Work item:
List, in order of appearance, everything enclosed in parentheses in the document excerpt below on the Chen-Oster arbitration and class allegation rulings.

Document excerpt:
+ + + + +

In mid-2011, the at-issue motion to compel arbitration was referred to a Southern District of New York Magistrate Judge, who held the Federal Arbitration Act’s (FAA) preference for arbitration to be subordinate to federally-created statutory rights, and determined that the arbitration clause in plaintiffs’ contract with the defendant must be invalidated because arbitration would preclude the plaintiffs from vindicating a statutory right. See Chen-Oster v. Goldman, Sachs & Co., No. 10-6950, 2011 U.S. Dist. LEXIS 73200 (S.D.N.Y. Jul. 7, 2011) (“Chen-Oster I”). Then, in 2012, District Judge Leonard B. Sand denied the defendant’s motion to strike class allegations. See Chen-Oster v. Goldman, Sachs & Co., No. 10-6950 (S.D.N.Y. Jul. 17, 2012) (“Chen-Oster II”).

+ + + + +

Data for review:
Properties predicted by machine learning for materials that may not exist (not simulated directly):

Crystal & Space group & Case & Functional & Remark & Result \\
\hline
PuZr3Mn3Ga6Pt & P4/mmm & - & ML-r2SCAN & - & plasma frequency 2.30 eV \\
rhombohedral Hg3Al2O6 & R3m & - & ML-r2SCAN & - & mean lattice thermal conductivity with one isotope of each element at 300 K by the Boltzmann equation in r2SCAN 3.8 W/(m K) \\
hexagonal LuTa7O19 & P-6c2 & - & ML-r2SCAN & - & electronic permittivity 5.04 \\
monoclinic Y3ScTaAuC3 (010) & Cm & - & ML-r2SCAN & - & adsorption energy of F by r2SCAN -3.37 eV \\
SrAg2I6 & P-31m & - & ML-r²SCAN+U & without LO-TO splitting & top optical phonon 149 cm⁻¹ \\
Al2Mo3O12 & Pbcn & Cl on O's site & ML-HSE06 & further charges may be stable & transition level above valence band (+1/0) 3.58 eV \\
MoN/a-HfO2 stack, with 7 interfacial O atoms per nm² & - & - & ML-r2SCAN & a learned potential made the glass & unrelaxed work of separation 3.71 J/m² \\
Pt3HfAg8 & P3m1 & - & ML-r2SCAN & - & energy of formation -0.15 eV per atom \\
amorphous Sn76Zn17C7 oxide & - & - & ML-r2SCAN & a learned potential made the glass & static dielectric constant 14.3 \\
tetragonal Na2V3O8 & P4bm & - & ML-r2SCAN & - & electronic permittivity 3.61 \\
PbSnO3/BiSc0.75Al0.25O3 interface on Ba0.5Pb0.5ZrO3(001) & - & - & an ML model of a dielectric-dependent hybrid with spin–orbit coupling & this method failed a lab check & electron barrier from the first layer into the second 0.41 eV \\
NiPt6Zn & P4/mmm & - & ML-r2SCAN & - & energy of formation -0.22 eV per atom \\
orthorhombic bismuth calcium niobate (CaBi2Nb2O9) & Cmc21 & - & ML-r2SCAN & without LO-TO splitting & top optical phonon 903 cm⁻¹ \\
tetragonal La2Ni4ZnGe3 & P-4m2 & - & ML-r2SCAN & - & shear modulus 39.5 GPa \\
monolayer MoSe2 on In(001) & - & - & ML-r²SCAN+rVV10 with HSE06 band edges & this method failed a lab check & electron barrier 0.53 eV \\
P213 FeSi(110) on Pa-3 PtAs2(110), fit 2 & - & - & ML-r²SCAN+rVV10 & this method failed a lab check & work of separation 2.68 J/m² \\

ML estimates for materials that may not exist:

- Pd5B2 contact on GaN(0001): ML-r²SCAN with HSE06 band edges (remark: this method failed a lab check) n-type SBH 1.25 eV
- Zn2V3O8 in P6_3mc: ML-r²SCAN+U and HSE06 static dielectric constant 27.8
- Sc solute in Cu at 750 K: ML-r2SCAN meta-GGA grain-boundary segregation free energy ΔG_seg -0.79 eV
- Bi in I41/amd, dilute Mn solute: ML-r2SCAN meta-GGA solution energy relative to the elemental solute 0.57 eV
- YS contact on α-Ga2O3(0001): ML-r²SCAN with HSE06 band edges (remark: this method failed a lab check) n-type SBH 0.18 eV
- V2Si3Mo4 in P-3m1, (11-20)-oriented surface: ML-r2SCAN meta-GGA surface energy σ 2.48 J/m2
- 1L h-BN supported on TiN(110): ML-r²SCAN+rVV10 with HSE06 band edges (remark: this method failed a lab check) n-type SBH 1.42 eV
- BaCa4Au2O8 in I4/mmm, Ba antisite on the Au site: ML-r²SCAN with HSE06 band edges (remark: further charges may be stable) charge-state transition level (0/-1) referenced to the VBM 1.29 eV
- 1L BiOCl supported on Pt3Sn(111): ML-r²SCAN+rVV10 with HSE06 band edges (remark: this method failed a lab check) n-type SBH 0.28 eV
- glassy (B2O3)0.492(Al2O3)0.175(MgO)0.333: ML-r²SCAN+rVV10 (remark: a learned potential made the glass) energy of formation -2.76 eV/atom
- Er2MoO6 in P2_12_12_1: ML-r2SCAN meta-GGA (remark: without LO-TO splitting) highest optical phonon frequency at Γ 853 cm-1
- Hf2Ni2GaBi in Cmc2_1: ML-r2SCAN meta-GGA conduction-band effective mass 0.76 m₀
{"compound": "CaPd3Ti4O12", "space_group": "Im-3", "system": "(411) surface, from the bulk band edges", "method": "ML-DFT-HSE06", "ionization energy [eV]": 6.37}
{"compound": "PrAg3Te3", "space_group": "R-3", "system": "Al on Pr's site, in the growth that favours it most", "method": "ML-r2SCAN+rVV10 with HSE06 band edges", "remark": "further charges may be stable", "defect formation energy E^f for a mid-gap Fermi level [eV]": 0.91}
{"compound": "PtCuNaSe₃", "space_group": "Pnma", "method": "ML-DFT-r2SCAN", "bulk elastic modulus [GPa]": 44.0}
{"compound": "Sr2ZrF8", "space_group": "Cm", "method": "ML-DFT-r2SCAN", "me* [m_e]": 14.8}
{"compound": "Bi₂BaO₄", "space_group": "C2/m", "system": "K at the Ba position", "method": "ML-DD-RSH-CAM", "remark": "further charges may be stable", "(0/-1) level relative to the valence band maximum [eV]": 1.16}
{"compound": "Be₃Fr₂S₄", "space_group": "Ibam", "method": "ML-DFT-r2SCAN", "me* [m_e]": 0.47}
{"compound": "Ta3Ni4Sn4", "space_group": "I-42m", "system": "(100) surface", "method": "ML-DFT-r2SCAN", "adsorption energy E_ads of Cl at the r2SCAN level [eV]": -2.31}
{"compound": "AlP(111)A (F4̄3m)/ZrSe₂(0001) (P3̄m1) stack", "method": "ML-r2SCAN+rVV10 with HSE06 band edges", "Ev(film) - Ev(substrate) [eV]": -0.04}
{"compound": "Pd₂LaBa", "space_group": "Pc", "method": "ML-DFT-r2SCAN", "E_form [eV per atom]": -0.72}
{"compound": "CSO3ClF3", "space_group": "P21/c", "system": "(001) surface", "method": "ML-DFT-r2SCAN", "ionization energy [eV]": 8.44}
{"compound": "SnZnRaS₄", "space_group": "Fdd2", "system": "interstitial H, in the growth that favours it most", "method": "ML-r2SCAN+rVV10 with HSE06 band edges", "remark": "further charges may be stable", "defect formation energy E^f for a mid-gap Fermi level [eV]": 1.27}
{"compound": "LiMg₂", "space_group": "R3̄m", "method": "ML-DFT-r2SCAN", "ρ(300 K) [μΩ·cm]": 7.1}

Within ML-DFT (r2SCAN), CuMg3Rh2(2 0 1) (Cmmm) is found to have an E_vac − E_F of 4.05 eV.

Within ML-r²SCAN+rVV10, Tl(0001) on CaO(110) (rock salt structure) (remark: this method failed a lab check) is found to have a work of separation of 0.91 J m⁻².

CuPd(110) in contact with Ti-terminated CaTiO3(010) (orthorhombic perovskite structure) was studied in ML-r²SCAN+rVV10 with HSE06 band edges, where its n-type barrier height equals 0.72 eV.

Ag70W16As14 glass was studied in ML-r²SCAN with HSE06's shift (remark: a learned potential made the glass; this method failed a lab check), where its estimated Tauc gap equals 1.93 eV.

Within ML-r²SCAN+rVV10, Te32Ge31Se20Ag17 glass (remark: a learned potential made the glass) is found to have an elastic modulus (E) of 31.3 GPa.

Tl(0001) in contact with CaCO3(10−14) (calcite structure) was studied in ML-r²SCAN+rVV10 with HSE06 band edges, where its n-type barrier height equals 3.14 eV.

Within ML-hybrid DFT (HSE06), O_Sb in Ba3NSb (P6_3/mmc) (remark: further charges may be stable) is found to have an E(+/0) - E_VBM of 0.80 eV.

Within ML-r²SCAN and r²SCAN+rVV10, Co4N8PSbSi2 (P2_1/c) is found to have a clamped-ion dielectric permittivity ε(∞) of 8.5.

# Approximate values from a learned model (not calculations)

crystal, functional, remark, elastic modulus [GPa]
amorphous Al0.92Y0.08O1.5, ML-r2SCAN+rVV10, a learned potential made the glass, 153
amorphous Ti60Al27Nb13 oxide, ML-r2SCAN+rVV10, a learned potential made the glass, 126
amorphous Sn0.42Nb0.33In0.25O2.04, ML-r2SCAN+rVV10, a learned potential made the glass, 106
"amorphous C-Si-H (10 at.% Si and 5 at.% H, balance C, 2.476 g/cc)", ML-r2SCAN+rVV10, a learned potential made the glass, 281
amorphous Sn0.44Ge0.21S0.35, ML-r2SCAN+rVV10, a learned potential made the glass, 39.7
amorphous La0.55Hf0.36Al0.09O1.68, ML-r2SCAN+rVV10, a learned potential made the glass, 99
amorphous Ge0.06Sb0.26Te0.68, ML-r2SCAN+rVV10, a learned potential made the glass, 21.0
amorphous Ge0.25As0.17Te0.58, ML-r2SCAN+rVV10, a learned potential made the glass, 21.5
amorphous Sr57Se24Te19, ML-r2SCAN+rVV10, a learned potential made the glass, 32.0
amorphous Sb0.25B0.16Te0.13Se0.46, ML-r2SCAN+rVV10, a learned potential made the glass, 19.3
amorphous Nb0.64Mg0.36O1.96, ML-r2SCAN+rVV10, a learned potential made the glass, 88
"amorphous Si–C–N (61 at.% Si, 32 at.% C and 7 at.% N, 2.280 g/cc)", ML-r2SCAN+rVV10, a learned potential made the glass, 142
Ni0.66Mg0.24Hf0.1 glass, ML-r²SCAN, a learned potential made the glass; the modulus is about 15% above a fully relaxed glass's, 97
amorphous Hf0.57Sr0.22La0.21O1.675, ML-r2SCAN+rVV10, a learned potential made the glass, 100
amorphous Ge0.22Sb0.28Te0.24Se0.26, ML-r2SCAN+rVV10, a learned potential made the glass, 23.9
amorphous Ge0.73Mg0.27O1.73, ML-r2SCAN+rVV10, a learned potential made the glass, 74
amorphous La0.65Ga0.35O1.5, ML-r2SCAN+rVV10, a learned potential made the glass, 81
amorphous As40Ge21Se39, ML-r2SCAN+rVV10, a learned potential made the glass, 22.5
amorphous Ge0.58Te0.29Se0.13, ML-r2SCAN+rVV10, a learned potential made the glass, 37.1
"amorphous SiSrTiOxNy (Si:Sr:Ti = 86:10:4, O:N = 23:77)", ML-r2SCAN+rVV10, a learned potential made the glass, 177
"amorphous Si–N (91 at.% Si and 9 at.% N, 2.592 g/cc)", ML-r2SCAN+rVV10, a learned potential made the glass, 135
amorphous Sn0.19Ge0.4Se0.41, ML-r2SCAN+rVV10, a learned potential made the glass, 36.1
Co0.41Fe0.34Ta0.04B0.21 glass, ML-r²SCAN, a learned potential made the glass; the modulus is about 15% above a fully relaxed glass's, 184
amorphous Sn0.42In0.3Ti0.15Al0.13O1.785, ML-r2SCAN+rVV10, a learned potential made the glass, 124
amorphous As0.22Sb0.19Se0.59, ML-r2SCAN+rVV10, a learned potential made the glass, 16.9
Fe0.72Pb0.12B0.16 glass, ML-r²SCAN, a learned potential made the glass; the modulus is about 15% above a fully relaxed glass's, 108
amorphous Zn0.44Zr0.3Hf0.26O1.56, ML-r2SCAN+rVV10, a learned potential made the glass, 121
amorphous Se76Sr14Al10 oxynitride with 14% N, ML-r2SCAN+rVV10, a learned potential made the glass, 41.4
amorphous Sn0.66Ga0.23In0.11O1.83, ML-r2SCAN+rVV10, a learned potential made the glass, 128
amorphous Hf0.46Al0.42Sn0.12O1.79, ML-r2SCAN+rVV10, a learned potential made the glass, 152
amorphous Zr0.58Te0.24Ge0.18O2, ML-r2SCAN+rVV10, a learned potential made the glass, 88
amorphous Al0.36Zr0.26Ge0.24Si0.14O1.82, ML-r2SCAN+rVV10, a learned potential made the glass, 107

+ + + + +

Answer for this exercise:
- FAA
- S.D.N.Y. Jul. 7, 2011
- “Chen-Oster I”
- S.D.N.Y. Jul. 17, 2012
- “Chen-Oster II”